** Exercise **
Repeat verbatim, and only, the lines of the data below, beginning at the line that contains "[PET-OMat-S (machine-learned potential)] C" and stopping after the line that contains "[PET-OMAD-S (machine-learned potential)] MgZnO2".

** Data for the task **
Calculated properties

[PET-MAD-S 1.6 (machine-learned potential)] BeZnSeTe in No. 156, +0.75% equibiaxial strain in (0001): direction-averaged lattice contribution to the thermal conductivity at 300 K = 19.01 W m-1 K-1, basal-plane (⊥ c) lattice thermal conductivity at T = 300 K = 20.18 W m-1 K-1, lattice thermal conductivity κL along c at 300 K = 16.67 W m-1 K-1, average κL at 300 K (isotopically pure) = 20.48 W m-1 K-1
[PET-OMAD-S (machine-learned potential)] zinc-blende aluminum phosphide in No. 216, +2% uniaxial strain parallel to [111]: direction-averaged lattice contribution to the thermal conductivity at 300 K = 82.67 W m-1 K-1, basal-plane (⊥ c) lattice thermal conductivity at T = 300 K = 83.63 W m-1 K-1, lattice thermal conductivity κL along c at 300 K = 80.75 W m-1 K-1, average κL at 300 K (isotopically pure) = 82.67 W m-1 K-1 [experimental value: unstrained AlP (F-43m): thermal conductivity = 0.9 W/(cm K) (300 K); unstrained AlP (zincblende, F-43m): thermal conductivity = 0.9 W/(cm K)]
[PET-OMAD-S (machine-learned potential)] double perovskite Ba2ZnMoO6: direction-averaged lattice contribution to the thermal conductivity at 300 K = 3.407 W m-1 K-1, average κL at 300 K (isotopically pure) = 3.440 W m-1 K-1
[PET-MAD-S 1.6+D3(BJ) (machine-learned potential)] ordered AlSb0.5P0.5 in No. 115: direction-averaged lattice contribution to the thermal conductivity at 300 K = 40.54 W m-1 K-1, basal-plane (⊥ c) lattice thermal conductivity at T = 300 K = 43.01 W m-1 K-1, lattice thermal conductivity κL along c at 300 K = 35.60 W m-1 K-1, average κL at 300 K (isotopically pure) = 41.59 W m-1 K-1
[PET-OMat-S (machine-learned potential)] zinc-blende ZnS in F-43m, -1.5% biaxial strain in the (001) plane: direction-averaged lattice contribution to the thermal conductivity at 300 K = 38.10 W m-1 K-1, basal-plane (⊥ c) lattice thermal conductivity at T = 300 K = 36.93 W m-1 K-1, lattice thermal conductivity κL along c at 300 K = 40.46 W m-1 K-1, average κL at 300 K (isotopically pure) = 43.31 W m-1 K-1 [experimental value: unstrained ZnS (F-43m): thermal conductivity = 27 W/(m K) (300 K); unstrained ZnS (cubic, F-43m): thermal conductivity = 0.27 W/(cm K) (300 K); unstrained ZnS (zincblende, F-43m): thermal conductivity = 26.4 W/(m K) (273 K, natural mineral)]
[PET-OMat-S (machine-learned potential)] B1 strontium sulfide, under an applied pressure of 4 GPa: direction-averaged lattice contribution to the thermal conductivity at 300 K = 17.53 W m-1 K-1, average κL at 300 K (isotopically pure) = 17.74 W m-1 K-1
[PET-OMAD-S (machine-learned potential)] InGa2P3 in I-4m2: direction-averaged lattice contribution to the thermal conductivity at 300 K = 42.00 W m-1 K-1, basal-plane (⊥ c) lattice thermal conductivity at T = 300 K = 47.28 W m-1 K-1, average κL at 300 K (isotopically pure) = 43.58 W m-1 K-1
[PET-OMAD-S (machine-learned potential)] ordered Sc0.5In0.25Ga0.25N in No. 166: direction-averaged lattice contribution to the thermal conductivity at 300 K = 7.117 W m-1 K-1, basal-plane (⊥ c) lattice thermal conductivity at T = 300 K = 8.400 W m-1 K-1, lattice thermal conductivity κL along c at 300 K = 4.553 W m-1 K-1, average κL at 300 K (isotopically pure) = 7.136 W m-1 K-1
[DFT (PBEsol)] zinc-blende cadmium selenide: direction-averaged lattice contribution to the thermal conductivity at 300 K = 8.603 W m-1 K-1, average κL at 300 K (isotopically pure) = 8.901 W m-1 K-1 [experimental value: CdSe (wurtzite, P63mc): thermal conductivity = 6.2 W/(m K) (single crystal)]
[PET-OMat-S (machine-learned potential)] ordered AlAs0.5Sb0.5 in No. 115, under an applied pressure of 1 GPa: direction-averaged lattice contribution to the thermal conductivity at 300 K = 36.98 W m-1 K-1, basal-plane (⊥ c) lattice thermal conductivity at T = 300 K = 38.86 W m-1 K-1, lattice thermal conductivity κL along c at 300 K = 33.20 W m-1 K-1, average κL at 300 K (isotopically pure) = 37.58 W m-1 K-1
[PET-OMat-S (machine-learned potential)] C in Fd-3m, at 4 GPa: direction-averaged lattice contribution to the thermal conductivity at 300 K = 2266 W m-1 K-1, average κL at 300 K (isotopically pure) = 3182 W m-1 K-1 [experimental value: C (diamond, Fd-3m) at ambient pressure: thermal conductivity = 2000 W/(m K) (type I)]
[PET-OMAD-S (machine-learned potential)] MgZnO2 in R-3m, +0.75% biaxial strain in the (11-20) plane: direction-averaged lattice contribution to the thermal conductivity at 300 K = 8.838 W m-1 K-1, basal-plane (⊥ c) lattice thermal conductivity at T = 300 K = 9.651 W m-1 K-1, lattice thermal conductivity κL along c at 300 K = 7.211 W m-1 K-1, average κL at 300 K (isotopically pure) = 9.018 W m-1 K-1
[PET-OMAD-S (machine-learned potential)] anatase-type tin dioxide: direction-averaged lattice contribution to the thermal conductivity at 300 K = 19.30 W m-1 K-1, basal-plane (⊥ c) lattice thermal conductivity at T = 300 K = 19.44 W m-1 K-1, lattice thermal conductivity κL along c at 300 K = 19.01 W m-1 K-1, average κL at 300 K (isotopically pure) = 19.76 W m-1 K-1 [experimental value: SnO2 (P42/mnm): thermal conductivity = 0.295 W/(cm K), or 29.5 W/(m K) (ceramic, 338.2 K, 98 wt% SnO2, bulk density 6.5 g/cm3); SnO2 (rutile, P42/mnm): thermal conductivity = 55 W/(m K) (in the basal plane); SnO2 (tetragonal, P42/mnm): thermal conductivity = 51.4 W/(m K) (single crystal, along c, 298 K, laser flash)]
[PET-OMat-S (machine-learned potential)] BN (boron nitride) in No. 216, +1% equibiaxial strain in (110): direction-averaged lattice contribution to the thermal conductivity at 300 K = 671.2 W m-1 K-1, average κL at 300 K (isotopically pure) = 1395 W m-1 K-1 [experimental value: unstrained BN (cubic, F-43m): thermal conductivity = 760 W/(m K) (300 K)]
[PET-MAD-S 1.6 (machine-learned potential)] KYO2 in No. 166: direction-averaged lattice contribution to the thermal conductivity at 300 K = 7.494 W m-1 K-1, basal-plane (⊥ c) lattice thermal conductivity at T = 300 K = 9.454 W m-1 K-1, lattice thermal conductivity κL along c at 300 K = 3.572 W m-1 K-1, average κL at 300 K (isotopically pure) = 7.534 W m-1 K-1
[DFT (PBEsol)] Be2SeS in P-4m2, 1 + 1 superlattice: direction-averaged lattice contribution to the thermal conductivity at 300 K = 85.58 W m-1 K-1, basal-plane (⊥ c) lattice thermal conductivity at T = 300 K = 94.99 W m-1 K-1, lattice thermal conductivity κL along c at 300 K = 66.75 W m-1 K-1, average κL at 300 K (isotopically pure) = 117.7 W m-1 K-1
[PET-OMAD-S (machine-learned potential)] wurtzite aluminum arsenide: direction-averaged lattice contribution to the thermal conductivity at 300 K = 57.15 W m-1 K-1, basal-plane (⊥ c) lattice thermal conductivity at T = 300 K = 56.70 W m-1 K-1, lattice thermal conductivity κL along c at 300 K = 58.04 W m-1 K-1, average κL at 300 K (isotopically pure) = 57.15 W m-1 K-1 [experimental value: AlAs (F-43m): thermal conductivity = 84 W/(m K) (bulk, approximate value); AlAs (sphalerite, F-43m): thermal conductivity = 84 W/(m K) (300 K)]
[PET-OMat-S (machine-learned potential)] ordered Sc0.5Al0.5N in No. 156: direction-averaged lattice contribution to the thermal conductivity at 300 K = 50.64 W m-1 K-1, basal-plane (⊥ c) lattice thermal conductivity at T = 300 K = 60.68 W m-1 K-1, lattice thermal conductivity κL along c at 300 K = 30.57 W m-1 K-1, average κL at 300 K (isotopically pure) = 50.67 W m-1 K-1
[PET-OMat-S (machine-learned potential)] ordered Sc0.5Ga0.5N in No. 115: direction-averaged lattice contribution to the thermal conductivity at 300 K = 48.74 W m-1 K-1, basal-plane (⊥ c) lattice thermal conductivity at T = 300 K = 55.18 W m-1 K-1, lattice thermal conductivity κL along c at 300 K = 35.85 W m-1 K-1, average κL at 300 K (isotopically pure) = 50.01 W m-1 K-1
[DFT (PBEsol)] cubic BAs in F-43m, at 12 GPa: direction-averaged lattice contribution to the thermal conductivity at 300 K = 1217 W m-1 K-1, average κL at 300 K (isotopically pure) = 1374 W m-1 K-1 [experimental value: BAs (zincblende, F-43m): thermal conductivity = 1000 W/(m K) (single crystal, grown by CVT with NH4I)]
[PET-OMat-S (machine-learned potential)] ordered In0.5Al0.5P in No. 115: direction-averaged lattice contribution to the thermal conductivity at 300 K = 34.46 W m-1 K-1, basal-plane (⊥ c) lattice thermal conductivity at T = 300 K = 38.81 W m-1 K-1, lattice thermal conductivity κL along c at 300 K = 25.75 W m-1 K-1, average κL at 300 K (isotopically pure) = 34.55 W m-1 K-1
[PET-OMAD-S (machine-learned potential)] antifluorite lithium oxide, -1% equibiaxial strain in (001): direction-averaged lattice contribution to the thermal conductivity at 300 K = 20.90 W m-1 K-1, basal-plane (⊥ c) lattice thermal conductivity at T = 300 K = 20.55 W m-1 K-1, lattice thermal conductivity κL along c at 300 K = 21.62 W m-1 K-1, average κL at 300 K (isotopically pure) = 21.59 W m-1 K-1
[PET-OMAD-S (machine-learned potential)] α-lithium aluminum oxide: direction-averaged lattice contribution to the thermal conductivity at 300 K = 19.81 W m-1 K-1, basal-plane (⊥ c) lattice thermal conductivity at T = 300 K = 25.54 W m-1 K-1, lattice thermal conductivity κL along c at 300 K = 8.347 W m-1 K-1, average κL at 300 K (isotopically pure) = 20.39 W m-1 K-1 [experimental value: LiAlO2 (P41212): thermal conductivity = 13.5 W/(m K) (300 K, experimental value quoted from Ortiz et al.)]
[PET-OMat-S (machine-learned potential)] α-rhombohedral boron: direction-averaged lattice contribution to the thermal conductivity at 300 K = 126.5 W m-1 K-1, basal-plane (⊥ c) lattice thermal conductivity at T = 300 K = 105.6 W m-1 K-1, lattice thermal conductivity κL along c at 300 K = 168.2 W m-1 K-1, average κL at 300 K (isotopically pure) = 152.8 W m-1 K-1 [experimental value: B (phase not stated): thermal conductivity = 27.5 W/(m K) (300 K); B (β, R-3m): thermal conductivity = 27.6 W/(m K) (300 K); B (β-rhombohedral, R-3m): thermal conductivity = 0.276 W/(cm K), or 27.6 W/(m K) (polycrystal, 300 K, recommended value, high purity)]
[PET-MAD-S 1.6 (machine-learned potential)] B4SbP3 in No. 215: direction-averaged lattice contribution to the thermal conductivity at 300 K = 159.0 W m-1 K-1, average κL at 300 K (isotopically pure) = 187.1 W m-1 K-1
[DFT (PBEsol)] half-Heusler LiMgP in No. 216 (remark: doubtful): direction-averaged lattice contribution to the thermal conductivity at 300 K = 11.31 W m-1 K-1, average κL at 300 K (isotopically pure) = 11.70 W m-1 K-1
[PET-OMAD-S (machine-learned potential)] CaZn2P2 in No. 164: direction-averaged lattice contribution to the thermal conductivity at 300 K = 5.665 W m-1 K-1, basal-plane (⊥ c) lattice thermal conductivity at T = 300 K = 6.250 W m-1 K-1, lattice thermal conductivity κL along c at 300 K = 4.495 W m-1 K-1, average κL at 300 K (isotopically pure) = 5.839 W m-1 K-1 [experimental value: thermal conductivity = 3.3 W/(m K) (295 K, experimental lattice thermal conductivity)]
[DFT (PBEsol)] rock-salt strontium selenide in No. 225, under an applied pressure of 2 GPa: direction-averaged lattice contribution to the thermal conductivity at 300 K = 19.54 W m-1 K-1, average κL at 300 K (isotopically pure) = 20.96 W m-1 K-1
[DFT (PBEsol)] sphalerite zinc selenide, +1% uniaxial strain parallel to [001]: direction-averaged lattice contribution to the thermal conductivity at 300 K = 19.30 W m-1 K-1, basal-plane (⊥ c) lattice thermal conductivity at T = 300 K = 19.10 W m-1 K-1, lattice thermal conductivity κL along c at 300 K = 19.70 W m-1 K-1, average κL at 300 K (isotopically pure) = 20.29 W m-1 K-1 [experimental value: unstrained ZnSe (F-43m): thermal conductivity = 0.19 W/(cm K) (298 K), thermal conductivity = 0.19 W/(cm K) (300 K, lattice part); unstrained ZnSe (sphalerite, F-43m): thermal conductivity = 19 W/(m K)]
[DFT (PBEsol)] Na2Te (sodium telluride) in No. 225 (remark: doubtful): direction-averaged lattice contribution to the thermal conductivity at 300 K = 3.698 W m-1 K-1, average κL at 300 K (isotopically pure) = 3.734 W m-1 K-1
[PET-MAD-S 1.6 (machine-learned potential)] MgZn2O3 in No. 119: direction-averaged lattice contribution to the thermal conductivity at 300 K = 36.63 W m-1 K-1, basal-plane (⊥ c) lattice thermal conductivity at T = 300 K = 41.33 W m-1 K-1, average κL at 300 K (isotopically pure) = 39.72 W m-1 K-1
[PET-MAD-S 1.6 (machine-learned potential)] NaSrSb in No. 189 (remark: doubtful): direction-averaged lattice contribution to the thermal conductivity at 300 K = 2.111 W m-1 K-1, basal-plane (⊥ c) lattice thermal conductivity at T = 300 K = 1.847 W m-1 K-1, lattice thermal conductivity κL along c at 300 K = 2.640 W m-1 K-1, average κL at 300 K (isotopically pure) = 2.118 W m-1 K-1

...

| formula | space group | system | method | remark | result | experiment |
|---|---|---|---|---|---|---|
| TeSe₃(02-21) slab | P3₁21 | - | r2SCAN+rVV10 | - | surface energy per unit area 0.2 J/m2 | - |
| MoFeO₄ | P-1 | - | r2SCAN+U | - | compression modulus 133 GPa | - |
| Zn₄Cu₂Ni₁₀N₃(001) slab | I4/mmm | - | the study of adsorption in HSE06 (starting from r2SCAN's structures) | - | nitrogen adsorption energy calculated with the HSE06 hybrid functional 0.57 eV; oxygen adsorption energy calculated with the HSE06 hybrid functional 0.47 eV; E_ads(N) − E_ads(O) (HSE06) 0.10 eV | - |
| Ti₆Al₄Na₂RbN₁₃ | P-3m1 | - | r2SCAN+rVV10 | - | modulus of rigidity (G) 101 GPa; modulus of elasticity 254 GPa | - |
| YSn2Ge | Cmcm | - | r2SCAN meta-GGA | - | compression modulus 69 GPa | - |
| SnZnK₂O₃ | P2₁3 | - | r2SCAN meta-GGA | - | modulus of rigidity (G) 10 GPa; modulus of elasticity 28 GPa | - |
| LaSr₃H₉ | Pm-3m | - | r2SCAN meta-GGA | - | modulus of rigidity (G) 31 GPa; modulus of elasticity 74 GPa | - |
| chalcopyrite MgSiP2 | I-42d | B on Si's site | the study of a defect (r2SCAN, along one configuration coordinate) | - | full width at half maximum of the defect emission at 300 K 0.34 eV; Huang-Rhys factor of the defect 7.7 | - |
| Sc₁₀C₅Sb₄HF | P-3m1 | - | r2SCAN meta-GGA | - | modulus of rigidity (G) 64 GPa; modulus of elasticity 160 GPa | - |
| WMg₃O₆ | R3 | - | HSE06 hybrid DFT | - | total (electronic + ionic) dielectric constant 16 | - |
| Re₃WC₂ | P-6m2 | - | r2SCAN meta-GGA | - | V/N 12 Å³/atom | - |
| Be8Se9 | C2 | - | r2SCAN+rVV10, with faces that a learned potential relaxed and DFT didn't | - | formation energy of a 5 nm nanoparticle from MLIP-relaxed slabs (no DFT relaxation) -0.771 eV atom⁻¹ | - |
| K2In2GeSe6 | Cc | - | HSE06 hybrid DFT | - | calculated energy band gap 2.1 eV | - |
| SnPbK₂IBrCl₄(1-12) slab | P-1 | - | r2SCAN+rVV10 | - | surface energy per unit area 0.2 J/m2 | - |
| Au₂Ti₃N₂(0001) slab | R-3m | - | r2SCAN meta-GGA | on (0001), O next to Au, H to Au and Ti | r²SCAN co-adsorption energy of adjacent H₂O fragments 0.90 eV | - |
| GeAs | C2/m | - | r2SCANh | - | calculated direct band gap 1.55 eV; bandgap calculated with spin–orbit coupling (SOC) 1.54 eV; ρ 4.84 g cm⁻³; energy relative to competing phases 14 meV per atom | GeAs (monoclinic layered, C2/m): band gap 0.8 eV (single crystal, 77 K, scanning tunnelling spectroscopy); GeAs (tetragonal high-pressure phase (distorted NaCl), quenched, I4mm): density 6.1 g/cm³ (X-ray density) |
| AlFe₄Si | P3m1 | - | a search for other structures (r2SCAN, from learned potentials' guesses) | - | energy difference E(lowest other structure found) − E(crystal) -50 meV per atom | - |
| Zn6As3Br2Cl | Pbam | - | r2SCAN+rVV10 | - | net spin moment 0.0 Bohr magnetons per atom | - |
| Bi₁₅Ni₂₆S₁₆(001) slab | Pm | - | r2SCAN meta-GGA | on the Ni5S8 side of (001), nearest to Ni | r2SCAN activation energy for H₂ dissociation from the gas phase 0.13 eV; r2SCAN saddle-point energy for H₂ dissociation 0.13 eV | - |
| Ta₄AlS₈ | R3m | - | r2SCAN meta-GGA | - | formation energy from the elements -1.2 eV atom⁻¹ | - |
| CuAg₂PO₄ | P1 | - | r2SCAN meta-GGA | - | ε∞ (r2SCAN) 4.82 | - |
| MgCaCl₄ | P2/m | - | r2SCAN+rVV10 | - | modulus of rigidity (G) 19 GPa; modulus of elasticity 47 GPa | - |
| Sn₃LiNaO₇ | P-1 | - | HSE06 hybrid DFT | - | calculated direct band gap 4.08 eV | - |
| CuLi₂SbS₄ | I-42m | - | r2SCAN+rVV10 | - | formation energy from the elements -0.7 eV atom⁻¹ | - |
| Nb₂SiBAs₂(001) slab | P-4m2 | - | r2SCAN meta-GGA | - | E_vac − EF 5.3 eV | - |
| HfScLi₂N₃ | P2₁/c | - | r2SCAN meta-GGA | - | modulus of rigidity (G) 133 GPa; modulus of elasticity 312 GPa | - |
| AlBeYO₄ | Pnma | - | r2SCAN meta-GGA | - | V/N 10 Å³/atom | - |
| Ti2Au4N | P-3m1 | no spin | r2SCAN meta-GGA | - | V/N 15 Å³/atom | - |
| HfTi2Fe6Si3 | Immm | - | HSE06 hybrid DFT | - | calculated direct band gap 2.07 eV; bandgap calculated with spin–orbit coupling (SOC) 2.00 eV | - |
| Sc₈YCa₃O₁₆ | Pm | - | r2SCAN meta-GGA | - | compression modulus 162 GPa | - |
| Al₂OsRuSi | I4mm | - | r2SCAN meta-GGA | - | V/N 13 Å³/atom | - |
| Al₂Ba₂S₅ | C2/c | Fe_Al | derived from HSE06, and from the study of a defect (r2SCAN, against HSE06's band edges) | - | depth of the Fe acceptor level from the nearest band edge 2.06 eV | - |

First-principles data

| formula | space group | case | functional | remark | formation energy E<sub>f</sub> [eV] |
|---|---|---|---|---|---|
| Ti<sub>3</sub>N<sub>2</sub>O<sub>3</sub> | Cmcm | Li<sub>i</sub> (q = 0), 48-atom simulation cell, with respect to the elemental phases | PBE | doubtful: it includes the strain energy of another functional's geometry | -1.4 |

--

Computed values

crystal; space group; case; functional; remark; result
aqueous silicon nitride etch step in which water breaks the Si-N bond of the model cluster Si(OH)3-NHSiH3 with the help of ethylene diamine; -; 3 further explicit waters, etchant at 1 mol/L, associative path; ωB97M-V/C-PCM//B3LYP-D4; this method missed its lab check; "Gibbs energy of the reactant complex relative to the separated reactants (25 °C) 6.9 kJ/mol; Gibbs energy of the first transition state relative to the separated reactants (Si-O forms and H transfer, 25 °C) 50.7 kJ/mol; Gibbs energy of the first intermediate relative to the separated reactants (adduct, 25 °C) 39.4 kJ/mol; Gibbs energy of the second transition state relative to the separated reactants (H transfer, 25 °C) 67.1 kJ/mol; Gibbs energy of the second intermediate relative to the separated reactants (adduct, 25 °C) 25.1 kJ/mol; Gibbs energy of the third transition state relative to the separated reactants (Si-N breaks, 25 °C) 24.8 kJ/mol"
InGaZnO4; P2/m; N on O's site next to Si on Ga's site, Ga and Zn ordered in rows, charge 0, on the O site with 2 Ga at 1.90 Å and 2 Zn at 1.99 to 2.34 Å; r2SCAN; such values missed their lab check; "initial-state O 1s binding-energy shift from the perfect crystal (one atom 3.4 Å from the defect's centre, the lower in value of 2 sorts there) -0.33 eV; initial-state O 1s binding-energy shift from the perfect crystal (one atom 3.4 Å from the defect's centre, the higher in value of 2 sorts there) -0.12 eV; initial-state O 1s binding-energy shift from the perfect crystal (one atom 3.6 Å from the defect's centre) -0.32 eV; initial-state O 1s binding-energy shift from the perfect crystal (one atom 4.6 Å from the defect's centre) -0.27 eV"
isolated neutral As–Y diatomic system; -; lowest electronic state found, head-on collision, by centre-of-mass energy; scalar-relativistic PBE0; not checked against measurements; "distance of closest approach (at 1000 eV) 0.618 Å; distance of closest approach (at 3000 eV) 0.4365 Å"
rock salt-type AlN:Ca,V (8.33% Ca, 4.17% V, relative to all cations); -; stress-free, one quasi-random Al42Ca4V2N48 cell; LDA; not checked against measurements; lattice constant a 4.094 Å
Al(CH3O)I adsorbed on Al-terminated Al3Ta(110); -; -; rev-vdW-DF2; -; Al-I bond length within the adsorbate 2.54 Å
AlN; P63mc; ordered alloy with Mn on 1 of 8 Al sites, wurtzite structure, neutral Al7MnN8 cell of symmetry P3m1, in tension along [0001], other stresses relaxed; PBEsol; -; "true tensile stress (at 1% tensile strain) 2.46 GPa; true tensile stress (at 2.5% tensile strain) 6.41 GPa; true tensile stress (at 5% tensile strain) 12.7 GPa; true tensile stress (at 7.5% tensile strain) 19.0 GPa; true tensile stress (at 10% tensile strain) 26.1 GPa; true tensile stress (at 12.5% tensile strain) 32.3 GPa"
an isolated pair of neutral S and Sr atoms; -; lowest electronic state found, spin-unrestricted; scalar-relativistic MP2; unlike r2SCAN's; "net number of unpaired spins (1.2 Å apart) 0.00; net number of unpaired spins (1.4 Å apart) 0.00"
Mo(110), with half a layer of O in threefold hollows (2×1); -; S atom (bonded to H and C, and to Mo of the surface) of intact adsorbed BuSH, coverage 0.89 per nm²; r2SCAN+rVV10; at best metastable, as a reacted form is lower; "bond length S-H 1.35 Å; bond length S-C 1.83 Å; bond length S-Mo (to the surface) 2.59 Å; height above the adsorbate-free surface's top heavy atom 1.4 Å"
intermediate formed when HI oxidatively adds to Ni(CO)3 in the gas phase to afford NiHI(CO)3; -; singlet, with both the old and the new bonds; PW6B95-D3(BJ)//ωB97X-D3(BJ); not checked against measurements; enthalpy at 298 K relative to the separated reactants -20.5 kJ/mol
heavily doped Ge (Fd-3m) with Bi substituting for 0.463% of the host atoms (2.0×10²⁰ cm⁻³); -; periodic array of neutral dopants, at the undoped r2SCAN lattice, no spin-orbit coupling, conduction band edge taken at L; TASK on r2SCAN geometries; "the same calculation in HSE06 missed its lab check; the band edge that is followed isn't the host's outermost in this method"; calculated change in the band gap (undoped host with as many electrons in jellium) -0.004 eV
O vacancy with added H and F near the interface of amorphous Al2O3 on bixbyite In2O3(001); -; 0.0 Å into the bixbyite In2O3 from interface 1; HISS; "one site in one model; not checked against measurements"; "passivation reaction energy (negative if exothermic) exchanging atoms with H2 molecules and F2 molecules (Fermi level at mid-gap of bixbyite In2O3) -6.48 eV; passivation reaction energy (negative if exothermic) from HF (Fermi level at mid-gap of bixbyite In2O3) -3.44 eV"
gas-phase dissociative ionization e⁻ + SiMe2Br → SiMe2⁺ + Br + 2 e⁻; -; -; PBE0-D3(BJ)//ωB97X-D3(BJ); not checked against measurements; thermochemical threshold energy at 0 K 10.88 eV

** Problem solution **
[PET-OMat-S (machine-learned potential)] C in Fd-3m, at 4 GPa: direction-averaged lattice contribution to the thermal conductivity at 300 K = 2266 W m-1 K-1, average κL at 300 K (isotopically pure) = 3182 W m-1 K-1 [experimental value: C (diamond, Fd-3m) at ambient pressure: thermal conductivity = 2000 W/(m K) (type I)]
[PET-OMAD-S (machine-learned potential)] MgZnO2 in R-3m, +0.75% biaxial strain in the (11-20) plane: direction-averaged lattice contribution to the thermal conductivity at 300 K = 8.838 W m-1 K-1, basal-plane (⊥ c) lattice thermal conductivity at T = 300 K = 9.651 W m-1 K-1, lattice thermal conductivity κL along c at 300 K = 7.211 W m-1 K-1, average κL at 300 K (isotopically pure) = 9.018 W m-1 K-1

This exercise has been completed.